Having said this though, of course not everything is playful, or whimsical. And the project with its overarching themese of sound and place, and sound and space is also able to incorporate pieces looking at the politics of sound and space. I have always been interested in the links between politics and sound, and between sonic, political and cultural geographies, so I am really pleased that this latest set of portraits includes a piece by aag, a Mexican artist, which is based on phone-recordings of protests in Meixco City about the 43 disappeared students from Ayotzinapa Normal School which have taken place since 2014. In another exploration of sound, space and political, religious and cultural geographies, Egyptian sound artist Jacqueline George has composed a piece plotting a journey in the Shobra district of Cairo, which presents the different ways commercial, religious and political agendas compete for sonic space in the streets.

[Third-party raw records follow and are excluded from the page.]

S -0.83 -6.538 20.875
S -9.012 -4.721 20.875
S -5.866 -4.357 20.875
S -2.719 -3.994 20.875
S -7.754 -1.814 20.874
S -4.607 -1.451 20.875
S -1.46 -1.088 20.875
S -9.642 0.728 20.875
S -6.496 1.092 20.875
Mo -3.768 -8.718 22.432
Mo -0.621 -8.355 22.433
Mo -8.803 -6.538 22.433
Mo -5.656 -6.174 22.432
Mo -2.509 -5.811 22.432
Mo -7.544 -3.631 22.433
Mo -4.397 -3.268 22.433
Mo -1.251 -2.904 22.433
Mo -9.432 -1.088 22.433
Mo -6.286 -0.725 22.433
Mo -3.139 -0.361 22.433
Mo -8.174 1.819 22.433

A slab (Cu75Mo24S48), relaxed in r2SCAN+rVV10 with the first 12 atoms held:
147
Lattice="-10.0695 4.3602 0 1.2587 -10.9005 0 0 0 29.9667" pbc="T T F"
S -2.095 -9.439 23.99
S -7.13 -7.259 23.99
S -3.983 -6.896 23.99
S -0.836 -6.533 23.99
S -9.018 -4.716 23.99
S -5.871 -4.352 23.99
S -2.724 -3.989 23.99
S -7.759 -1.809 23.99
S -4.612 -1.446 23.99
S -1.466 -1.082 23.99
S -9.647 0.734 23.99
S -6.5 1.098 23.99
Cu -0.207 -9.801 6.212
Cu -3.985 -7.612 6.216
Cu -1.466 -7.614 6.218
Cu -7.761 -5.444 6.212
Cu -5.24 -5.438 6.224
Cu -2.726 -5.437 6.233
Cu -0.211 -5.443 6.224
Cu -9.016 -3.263 6.212
Cu -6.492 -3.267 6.218
Cu -3.977 -3.264 6.233
Cu -1.47 -3.267 6.233
Cu -7.756 -1.089 6.213
Cu -5.232 -1.086 6.216
Cu -2.722 -1.086 6.224
Cu -0.215 -1.087 6.218
Cu -9.026 1.091 6.216
Cu -6.5 1.098 6.211
Cu -3.979 1.103 6.213
Cu -7.766 3.279 6.213
Cu 1.051 -10.538 8.244
Cu -2.731 -8.338 8.248
Cu -0.214 -8.344 8.244
Cu -7.751 -3.986 8.244
Cu -6.487 -1.809 8.248
Cu -7.761 0.365 8.239
Cu -5.236 0.372 8.239
Cu -9.024 2.539 8.248
Cu -6.504 2.556 8.239
Cu -6.494 -6.167 8.25
Cu -3.982 -6.157 8.275
Cu -1.478 -6.16 8.276
Cu -5.227 -3.983 8.276
Cu -2.724 -3.989 8.3
Cu -0.218 -3.994 8.275
Cu -9.023 -1.805 8.25
Cu -3.973 -1.816 8.275
Cu -1.468 -1.824 8.276
Cu -2.725 0.365 8.25
Cu -1.489 -9.079 10.272
Cu -7.745 -6.914 10.272
Cu -5.223 -6.915 10.299
Cu -2.726 -6.904 10.334
Cu -0.212 -6.88 10.293
Cu -9.018 -4.716 10.257
Cu -6.484 -4.719 10.293
Cu -7.75 -2.514 10.272
Cu -5.248 -2.53 10.334
Cu -0.199 -2.533 10.334
Cu -4.009 -0.362 10.299
Cu -1.477 -0.368 10.293
Cu -9.01 -0.33 10.299
Cu -6.501 -0.326 10.283
Cu -7.733 1.81 10.283
Cu -5.267 1.809 10.283
Cu -3.978 -4.72 10.364
Cu -1.464 -4.709 10.364
Cu -2.731 -2.538 10.364
Cu -0.217 -9.784 12.265
Cu -3.969 -7.714 12.337
Cu -1.414 -7.648 12.331
Cu -7.77 -5.46 12.265
Cu -8.997 -3.263 12.265
Cu -6.548 -3.294 12.331
Cu -7.739 -1.04 12.28
Cu -5.328 -1.048 12.337
Cu -0.211 -1.025 12.331
Cu -4.03 1.094 12.28
Cu -8.945 1.155 12.337
Cu -7.732 3.239 12.28
Cu -5.251 -5.523 12.365
Cu -2.684 -5.478 12.404
Cu -0.132 -5.41 12.365
Cu -4.034 -3.28 12.404
Cu -1.455 -3.209 12.404
Cu -2.789 -1.034 12.365
S -3.774 -8.688 14.532
S -6.269 -0.731 14.532
S -8.2 1.812 14.532
S -0.647 -8.335 14.567
S -5.637 -6.126 14.606
S 0.582 -5.443 14.606
S -7.526 -3.615 14.567
S -3.118 -0.398 14.606
S 0 -0.018 14.567
S -2.527 -5.772 14.66
S -4.367 -3.269 14.66
S -1.279 -2.927 14.66
Mo -6.5 1.098 16.113
Mo -2.096 -9.445 16.151
Mo -7.124 -7.257 16.151
Mo -3.986 -6.894 16.188
Mo -0.847 -6.538 16.204
Mo -9.018 -4.716 16.153
Mo -5.871 -4.341 16.204
Mo -7.764 -1.805 16.151
Mo -4.609 -1.444 16.188
Mo -1.456 -1.089 16.204
Mo -9.648 0.73 16.188
Mo -2.724 -3.989 16.255
S -0.626 -8.376 17.72
S -8.785 -6.519 17.72
S -5.673 -6.176 17.737
S -7.572 -3.613 17.72
S -9.426 -1.089 17.737
S -6.307 -0.699 17.699
S -3.144 -0.342 17.737
S -8.153 1.828 17.699
S -5.041 2.164 17.699
S -2.521 -5.833 17.78
S -4.423 -3.243 17.78
S -1.229 -2.891 17.78
S -2.095 -9.439 20.874
S -7.13 -7.26 20.874
S -3.984 -6.897 20.875
S -0.836 -6.533 20.875
S -9.018 -4.716 20.875
S -5.872 -4.353 20.875
S -2.724 -3.989 20.875
S -7.758 -1.809 20.874
S -4.613 -1.445 20.875
S -1.466 -1.082 20.875
S -9.646 0.734 20.875
S -6.5 1.098 20.874
Mo -3.773 -8.713 22.433
Mo -0.627 -8.349 22.433
Mo -8.808 -6.532 22.433
Mo -5.662 -6.17 22.432
Mo -2.515 -5.806 22.432
Mo -7.549 -3.626 22.433
Mo -4.403 -3.262 22.432
Mo -1.256 -2.899 22.432
Mo -9.437 -1.082 22.432
Mo -6.291 -0.719 22.433
Mo -3.144 -0.355 22.432
Mo -8.178 1.824 22.433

As she describes it in her written introduction Shobra is a district “replete with people and stories, life and pain, noise, rapid and fickle change, soul, killing time and presence”. For me all these approaches represent such interesting and important ways of thinking about cities and space, and about the ways we use sound to demand things, to occupy and claim areas, to attract and to repel.

How will the Tiny Portraits project evolve?

KC: Well as I said there are a lot of submissions already in the pipeline for the project, I have quite a few portraits in which sound artists are exploring sites as outsiders, so I am thinking the next set will be themed around the idea of visiting, with all the partial knowings and unknowings, missteps and errors such a status infers. Probably the biggest development however, is that Arash and I are in the process of adding an extra dimension to the map which allows users to plot a course between sites, and traverse the globe from tiny portrait to tiny portrait, emphasising the project’s themes of connection and disconnection between these disparate, and idiosyncratic sites and moments . I love the idea that a listener will soon be able to program a sonic journey which connects such disparate moments and places as Foresteppe’s explorations of fog in Berdsk, Siberia, Josten Myburgh’s meditation on a brick wall in Western Australia, Jacqueline George’s introduction to the district of Shobra in Cairo, and Yuco’s watery Shikinejima island-inspired Marine.